Sunday, July 24, 2011

Blood on China’s bullet train rush



















Beijing, July 24: China sacked three senior railway officials today and called for an urgent review of its burgeoning high-speed train network after a collision left at least 35 people dead and over 200 injured.
The accident — the worst in the four-year history of China’s bullet train network — occurred when a train hurtling through the countryside near the eastern city of Wenzhou careening into a second train from Hangzhou that had stalled on the tracks in a thunderstorm. Two carriages were derailed and four were hurled off a bridge.


Two foreigners of undisclosed nationality were among the dead.

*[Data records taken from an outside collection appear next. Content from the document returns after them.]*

Within ML-r²SCAN with HSE06's shift, a-LaNbHfOx (La:Nb:Hf = 44:33:23) (remark: a learned potential made the glass; this method failed a lab check) is found to have an estimated Tauc band gap of 4.66 eV. a-ZrHfTaOx (Zr:Hf:Ta = 68:26:6) was studied in ML-r²SCAN with HSE06's shift (remark: a learned potential made the glass; this method failed a lab check), where its estimated Tauc band gap equals 5.04 eV. Within ML-r²SCAN with HSE06's shift, a-Ge–Si–Se (21 at.% Ge, 11 at.% Si and 68 at.% Se) (remark: a learned potential made the glass; this method failed a lab check) is found to have an estimated Tauc band gap of 1.69 eV. amorphous Al82Si15Ti3 oxide was studied in ML-r²SCAN with HSE06's shift (remark: a learned potential made the glass; this method failed a lab check), where its estimated Tauc band gap equals 4.49 eV. a-Si–Se–S (5 at.% Si, 53 at.% Se and 42 at.% S) was studied in ML-r²SCAN with HSE06's shift (remark: a learned potential made the glass; this method failed a lab check), where its estimated Tauc band gap equals 1.77 eV. Within ML-r²SCAN with HSE06's shift, a-HfTiNbOx (Hf:Ti:Nb = 52:24:24) (remark: a learned potential made the glass; this method failed a lab check) is found to have an estimated Tauc band gap of 4.23 eV. a-AlSiCaOx (Al:Si:Ca = 42:41:17) was studied in ML-r²SCAN with HSE06's shift (remark: a learned potential made the glass; this method failed a lab check), where its estimated Tauc band gap equals 6.37 eV. Within ML-r²SCAN with HSE06's shift, amorphous Na62Al38 oxynitride with 30% N (remark: a learned potential made the glass; this method failed a lab check) is found to have an estimated Tauc band gap of 3.17 eV. Within ML-r²SCAN with HSE06's shift, a-Sb–Te–Se (14 at.% Sb, 10 at.% Te and 76 at.% Se) (remark: a learned potential made the glass; this method failed a lab check) is found to have an estimated Tauc band gap of 1.07 eV. a-Al-O-N (N/(N+O) = 0.23) was studied in ML-r²SCAN with HSE06's shift (remark: a learned potential made the glass; this method failed a lab check), where its estimated Tauc band gap equals 4.68 eV. a-TaCaTiOx (Ta:Ca:Ti = 61:25:14) was studied in ML-r²SCAN with HSE06's shift (remark: a learned potential made the glass; this method failed a lab check), where its estimated Tauc band gap equals 4.54 eV. Within ML-r²SCAN with HSE06's shift, amorphous Mg15Se41Sb44 (remark: a learned potential made the glass; this method failed a lab check) is found to have an estimated Tauc band gap of 1.01 eV. Within ML-r²SCAN with HSE06's shift, a-In–Ge–Sb–Se (6 at.% In, 52 at.% Ge, 25 at.% Sb and 17 at.% Se) (remark: a learned potential made the glass; this method failed a lab check) is found to have an estimated Tauc band gap of 0.27 eV. a-HfNbOx (Hf:Nb = 64:36) was studied in ML-r²SCAN with HSE06's shift (remark: a learned potential made the glass; this method failed a lab check), where its estimated Tauc band gap equals 4.33 eV. a-PZrHfOx (P:Zr:Hf = 58:25:17) was studied in ML-r²SCAN with HSE06's shift (remark: a learned potential made the glass; this method failed a lab check), where its estimated Tauc band gap equals 5.81 eV. Within ML-r²SCAN with HSE06's shift, a-Si–Sb–Se (16 at.% Si, 9 at.% Sb and 75 at.% Se) (remark: a learned potential made the glass; this method failed a lab check) is found to have an estimated Tauc band gap of 1.63 eV. Within ML-r²SCAN with HSE06's shift, amorphous Ta79Hf13Sc8 oxide (remark: a learned potential made the glass; this method failed a lab check) is found to have an estimated Tauc band gap of 4.72 eV. Within ML-r²SCAN with HSE06's shift, a-TiSiLuOx (Ti:Si:Lu = 47:35:18) (remark: a learned potential made the glass; this method failed a lab check) is found to have an estimated Tauc band gap of 4.38 eV. a-TaHfLaOx (Ta:Hf:La = 53:31:16) was studied in ML-r²SCAN with HSE06's shift (remark: a learned potential made the glass; this method failed a lab check), where its estimated Tauc band gap equals 4.89 eV. amorphous B66Ba23Cu11 oxide was studied in ML-r²SCAN with HSE06's shift (remark: a learned potential made the glass; this method failed a lab check), where its estimated Tauc band gap equals 4.78 eV. amorphous Al60Si25Hf10La5 oxide was studied in ML-r²SCAN with HSE06's shift (remark: a learned potential made the glass; this method failed a lab check), where its estimated Tauc band gap equals 6.31 eV. a-ZrSrOx (Zr:Sr = 68:32) was studied in ML-r²SCAN with HSE06's shift (remark: a learned potential made the glass; this method failed a lab check), where its estimated Tauc band gap equals 5.25 eV. Within ML-r²SCAN with HSE06's shift, a-LaZrNbLuOx (La:Zr:Nb:Lu = 60:15:13:12) (remark: a learned potential made the glass; this method failed a lab check) is found to have an estimated Tauc band gap of 4.69 eV. amorphous Si40Ca28B21Ti11 oxide was studied in ML-r²SCAN with HSE06's shift (remark: a learned potential made the glass; this method failed a lab check), where its estimated Tauc band gap equals 4.61 eV. Within ML-r²SCAN with HSE06's shift, amorphous Cr55Ge31Si14 oxide (remark: a learned potential made the glass; this method failed a lab check) is found to have an estimated Tauc band gap of 3.97 eV. Within ML-r²SCAN with HSE06's shift, amorphous scandium yttrium oxide (Y/(Sc+Y) = 0.45) (remark: a learned potential made the glass; this method failed a lab check) is found to have an estimated Tauc band gap of 5.38 eV. Within ML-r²SCAN with HSE06's shift, amorphous Ti82W18 oxide (remark: a learned potential made the glass; this method failed a lab check) is found to have an estimated Tauc band gap of 3.96 eV. Within ML-r²SCAN with HSE06's shift, a-Si-Al-B-Ca-O-N (cation ratio Si:Al:B:Ca = 64:16:10:10, N/(N+O) = 0.43) (remark: a learned potential made the glass; this method failed a lab check) is found to have an estimated Tauc band gap of 5.24 eV. Within ML-r²SCAN with HSE06's shift, a-Y-Lu-O-N (cation ratio Y:Lu = 70:30, N/(N+O) = 0.16) (remark: a learned potential made the glass; this method failed a lab check) is found to have an estimated Tauc band gap of 3.55 eV. a-SiScOx (Si:Sc = 61:39) was studied in ML-r²SCAN with HSE06's shift (remark: a learned potential made the glass; this method failed a lab check), where its estimated Tauc band gap equals 6.09 eV. Within ML-r²SCAN with HSE06's shift, amorphous W65Al23Mo12 oxide (remark: a learned potential made the glass; this method failed a lab check) is found to have an estimated Tauc band gap of 4.11 eV. a-BiPbTaOx (Bi:Pb:Ta = 47:31:22) was studied in ML-r²SCAN with HSE06's shift (remark: a learned potential made the glass; this method failed a lab check), where its estimated Tauc band gap equals 3.31 eV.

Estimates, from a fitted model

# ML-estimated Young modulus [GPa]; ML-estimated melting temperature [kelvins]; ML-estimated thermal conductivity [W/(m K)]; ML-estimated volume per atom [Å³]; ML-estimated formation enthalpy per atom [eV/atom]
Co<sub>1.65</sub>Fe<sub>1.35</sub>Si is 233, 1500, 41.4, 11.23, -0.36
V<sub>0.6</sub>Cr<sub>0.4</sub>C<sub>0.98</sub> is 410, 2300, 19.7, 9.01, -0.36
Ta<sub>0.4</sub>V<sub>0.6</sub>C is 492, 3100, 25.9, 9.99, -0.63
Fe<sub>0.92</sub>Ir<sub>0.08</sub>Si<sub>2</sub> is 285, 1600, 11.2, 12.59, -0.34
V<sub>3</sub>AlC is 235, 1900, 19.8, 12.42, -0.44
Co<sub>5</sub>Ge<sub>3</sub> is 203, 1300, 8.4, 12.10, -0.20
Ag<sub>2</sub>S<sub>0.94</sub>Se<sub>0.06</sub> (#14) is 26.9, 1000, 0.308, 19.23, -0.12
Gd<sub>0.01</sub>Tm<sub>0.99</sub> is 73, 1800, 11.2, 30.3, -0.08
Ti2SiGe (P63/mmc) is 209, 1900, 18.0, 15.59, -0.70
Ti<sub>0.96</sub>Ni<sub>0.04</sub>B<sub>1.97</sub> is 562, 3300, 89, 8.55, -1.1
SrB2 is 176, 2100, 34.3, 14.99, -0.27
Ti<sub>3</sub>Si<sub>0.1</sub>Ge<sub>0.9</sub>C<sub>2</sub> is 320, 2500, 35.1, 12.23, -0.9
Ga<sub>4</sub>V<sub>2</sub>Eu is 151, 1400, 6.8, 17.34, -0.40
Ca<sub>0.36</sub>Na<sub>0.64</sub>Ru<sub>2</sub>As<sub>2</sub> (#139) is 111, 1500, 9.7, 17.63, -0.50
Ga<sub>3</sub>Mn<sub>5</sub> is 155, 1300, 9.2, 13.83, -0.19
GdMo (#221) is 85, 1600, 15.5, 22.6, 0.05
Zr0.89W0.11C is 415, 3300, 20.5, 12.73, -1.0
La<sub>0.88</sub>Bi<sub>0.12</sub>Co<sub>1.91</sub>As<sub>2</sub> is 140, 1600, 10.6, 17.47, -0.74
Nb<sub>0.8999</sub>Mn<sub>0.0091</sub>B<sub>2</sub> is 542, 3300, 84, 8.96, -0.73
Ti<sub>3</sub>Al<sub>0.9</sub>Fe<sub>0.2</sub>C<sub>1.8</sub> is 292, 2300, 24.1, 12.71, -0.8
Hf<sub>0.72</sub>Ta<sub>0.28</sub>Te<sub>2</sub> is 49.2, 1600, 1.92, 28.5, -0.78
WHfTiC<sub>3</sub> is 480, 3100, 16.9, 10.99, -0.76
Gd0.5336Er0.1334Yb0.667Lu0.667Si2O7 is 181, 2100, 4.01, 12.70, -3.5
Sr3VSbIr3O14 is 106, 1500, 1.56, 13.48, -2.0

The Chinese state news agency reported that a four-year-old child and a boy toddler were rescued 21 hours after the crash.
The tragedy is a low to China’s high-speed rail ambitions — a frenzied schedule of new track construction precariously balanced on allegations of massive corruption.
The first reaction of the state-run Chinese media appeared to be to play down the accident even as blood-spattered survivors described their ordeal, causing outrage among China’s millions of microbloggers.
None of the country’s four largest newspapers covered Saturday's train crash on their front pages on Sunday morning, prompting many bloggers to openly question whether the government cared about life and death in its pursuit of prestige projects.
For Beijing, the timing of the accident could scarcely have been worse as it gears up efforts to sell its high-speed trains around the world.
The fatal collision occurred just a few hours after He Huawu, the chief engineer at the railway ministry, boasted to a media conference about the reliability of Chinese high-speed rail, and its superior quality over equivalent networks in Japan and Europe.